QUESTION: I had an interview last week and the interviewer asked me about being a mom. I was uncomfortable and wasn’t sure how this was relevant to my candidacy for the role. How should I have responded?
You can state, “I’m not sure how this question applies to the position you’re trying to fill. If you are wondering if I have the time to commit, yes, I do.” You can even refer to your amazing attendance record in the past if that applies to you. Deflect away from the motherhood part of it. They should not be asking you that. Instead, focus on your experience and commitment to the position at hand.
That is an illegal question. I would ask very nicely, “how would that affect the job?” Do not say it’s an illegal question.
What did the person ask you? One response could be “It is an important part of my life and has taught me a lot about problem solving that I’ve been able to apply at work. For example… ” and then give a relevant work example (situation, task, activities, results) to steer the conversation back to the value you offer.
The simple answer, is that you are under no obligation to answer that, or any question. Since I don’t know the precise question that was asked, it is hard to determine the best response.
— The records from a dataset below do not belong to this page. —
Calculated properties

Calculations on Y substituting for Mg in wolframite-type MgWO4 (P2/c) (1 in 4) with DFT-HSE06 yield a cell parameter a of 4.800 angstrom, a lattice parameter b of 5.722 angstrom, a lattice parameter c of 5.007 angstrom, an average bond length at the dopant site (6 nearest neighbors) of 2.239 angstrom and a relative change in volume per atom of 4.751 %.
Calculations on a neutral Ga vacancy (4-fold site) in Ba2Pt4Ga3Sb (C222) (30-atom cell) with DFT-HSE06 yield a DOS within ~0.4 eV of EF of 0.365 states/eV per atom.
Calculations on neutral palladium on the aluminum site in ordered ZrPdCuGa0.5Al0.5 (#115) (32-atom supercell) with DFT-r2SCAN yield a mean outward NN displacement Δr around the defect of 0.093 angstrom and a maximum change in position of a host atom of 0.253 angstrom.
With optB86b-vdW, we obtain for NiAs-type IrSn (P63/mmc) a DOS within ~0.4 eV of EF of 0.443 states/eV per atom.
Calculations on a (110) slab of Ni2AgCu5 (#25) (4.2-Å-thick slab) with DFT-PBEsol yield a WF of 5.03 eV.
With PET-OMat-S (machine-learned potential), we obtain for KNa2CrO4 (#121) a C44 of 25.53 GPa, a Voigt-Reuss-Hill Poisson ratio ν_VRH of 0.300, a polycrystalline longitudinal elastic wave velocity vl of 4.921 km s⁻¹, a vt (polycrystal) of 2.632 km s⁻¹ and a ΘD (elastic) of 349.8 K.
With TASK, we obtain for the (100) surface of Fr2SnI4 (I4/mmm) (9.2 Å film) a calculated E_gap of 1.92 eV.
Calculations on Bi3SbSe4Cl4 (#8) with r²SCAN+D3(BJ) yield a formation energy from the elements of -0.74 eV/atom.
With MS-B86bl, we obtain for a (0001) slab of Ca3Mg4Y2 (#164) (10.2-Å-thick slab) (remark: doubtful) a DOS within ~0.2 eV of EF of 1.001 states/eV per atom.
With DFT-HSE06, we obtain for FrLiHgS2 (#119) a calculated largest energy gap near the Fermi level of 2.066 eV and a calculated electronic gap between occupied and empty levels of 2.066 eV.
With DFT-r2SCAN, we obtain for a (001) film of YSc2Te4 (film thickness ~13 Å, plane indexed on the ordered lattice) a calculated E_gap of 0.00 eV.
Calculations on a (10-10) slab of Ga3As2Sb (#157) (18.5-Å-thick slab) with TASK yield an electron affinity of 3.55 eV.
Calculations on the (010) surface of Ti13Ni2 (P-1) (12.8 Å film) with DFT-r2SCAN yield a DOS within ~0.2 eV of EF of 1.143 states/eV per atom.
With DFT-r2SCAN, we obtain for In substituting for Sb in Ti3Sb (Pm-3n) (1 in 8) a DOS within ~0.4 eV of EF of 1.382 states/eV per atom.
With DFT-PBEsol, we obtain for a neutral sulfur vacancy (site 1 of 2) in Sc4AsS3 (#139) (32-atom supercell) a DOS within ~0.4 eV of EF of 0.484 states/eV per atom.
With DFT-r2SCAN, we obtain for the (001) surface of HfCrAl4 (Pmma) (13.1 Å film) a γ_surf of 1.06 J/m^2.
Calculations on the (001) surface of Sc5Sb4S (I4/mmm) (14.2 Å film) with DFT-r2SCAN yield a DOS within ~0.2 eV of EF of 0.243 states/eV per atom.
With SevenNet-l3i5 (machine-learned potential), we obtain for a neutral gallium vacancy in NbGaF6 (#148) (pure-element reservoirs, 32-atom supercell) (remark: doubtful) a defect formation energy of 1.44 eV.
With optB88-vdW, we obtain for neutral scandium on the platinum site in Sc4Pt2AgZn (#166) (32-atom supercell) a DOS within ~0.4 eV of EF of 0.853 states/eV per atom.
Calculations on neutral aluminum on the copper site (site 3 of 3) in Ti5Cu3Al2 (#156) (40-atom supercell) with DFT-PBEsol yield a DOS within ~0.4 eV of EF of 0.869 states/eV per atom.
Calculations on a neutral Bi interstitial in BiSb5Se6Te3 (P1) (30-atom cell) with r²SCAN+D3(BJ) yield a calculated electronic gap between occupied and empty levels of 0.000 eV.
Calculations on substitutional phosphorus on the selenium site in Cs2Pt3Se4 (#69) (on 1 of 16 sublattice sites) with DD-RSH-CAM (remark: doubtful) yield a calculated largest energy gap near the Fermi level of 1.395 eV.
Calculations on a (110) film of Sr2MgAu (~8 Å thick, indexed on the ordered crystal's axes, outermost Au replaced by Cu) with v2-sregTM yield a WF of 2.67 eV.
With DFT-HSE06, we obtain for Ta2Ti3WRu6 (#71) an average volume per atom of 14.8 Å3/atom.
With DFT-r2SCAN, we obtain for Gd3Ag3SiGe2 (#174) a total magnetic moment per atom of 2.35 μB/atom.
With HSEsol, we obtain for the (001) surface of CoNi2Se4 (C2/m) (15.9 Å film) a calculated E_gap of 0.00 eV.
With DFT-PBEsol, we obtain for substitutional arsenic on the sulfur site (5-fold site) in Y2OS2 (#14) (on 1 of 16 sublattice sites) a net spin magnetization integrated over the cell of 1 Bohr magnetons and a largest local spin magnetic moment μ_spin of 0.412 Bohr magnetons.
With DFT (LDA), we obtain for ZnPbAsSb (#24) a formation energy from the elements of 0.12 eV/atom.
Calculations on Ga2Mg3Bi3 (#69) with DFT-PBEsol yield a formation energy from the elements of -0.06 eV/atom.
With WC, we obtain for ordered Cd0.8Hg0.2Te (#8) (remark: doubtful: it includes the strain energy of another functional's geometry) a formation energy from the elements of -0.28 eV/atom.
With optB86b-vdW, we obtain for a neutral antimony vacancy in NaLi2Sb (#225) (32-atom supercell) (remark: doubtful: the moment doesn't fit the electron count, so bands are partly filled on this k-mesh) a net spin magnetization integrated over the cell of 0.777 Bohr magnetons and a largest local spin magnetic moment μ_spin of 0.012 Bohr magnetons.
Calculations on a (311) slab of CaF2 (calcium difluoride) (#225) (11.4-Å-thick slab) with r²SCAN+D4 yield an electron affinity of 1.08 eV.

As both an individual and a professional, I am a proponent of full disclosure. I wouldn’t want to work for a company that doesn’t value me–the employee, the coworker, and the mom.
Try answering,“I would be happy to answer. Could you tell me a little bit more about why you would like to know?” This response gives grace to an interviewer who made an innocent mistake and gently confronts an interviewer who did not innocently ask. Do they have underlying concerns you will have attendance issues? Asking why gives you a chance to explain your childcare and backup childcare plans.
I advise candidates to not cause uncomfortable confrontations. Answer the question honestly. e.g.”I love being a mom; my kids are young/old enough to not interfere with my work.” Then ask a relevant question about the company work culture. Finish the interview, unless there are more illegal/uncomfortable questions. If there are, politely leave, saying you realize the fit isn’t there.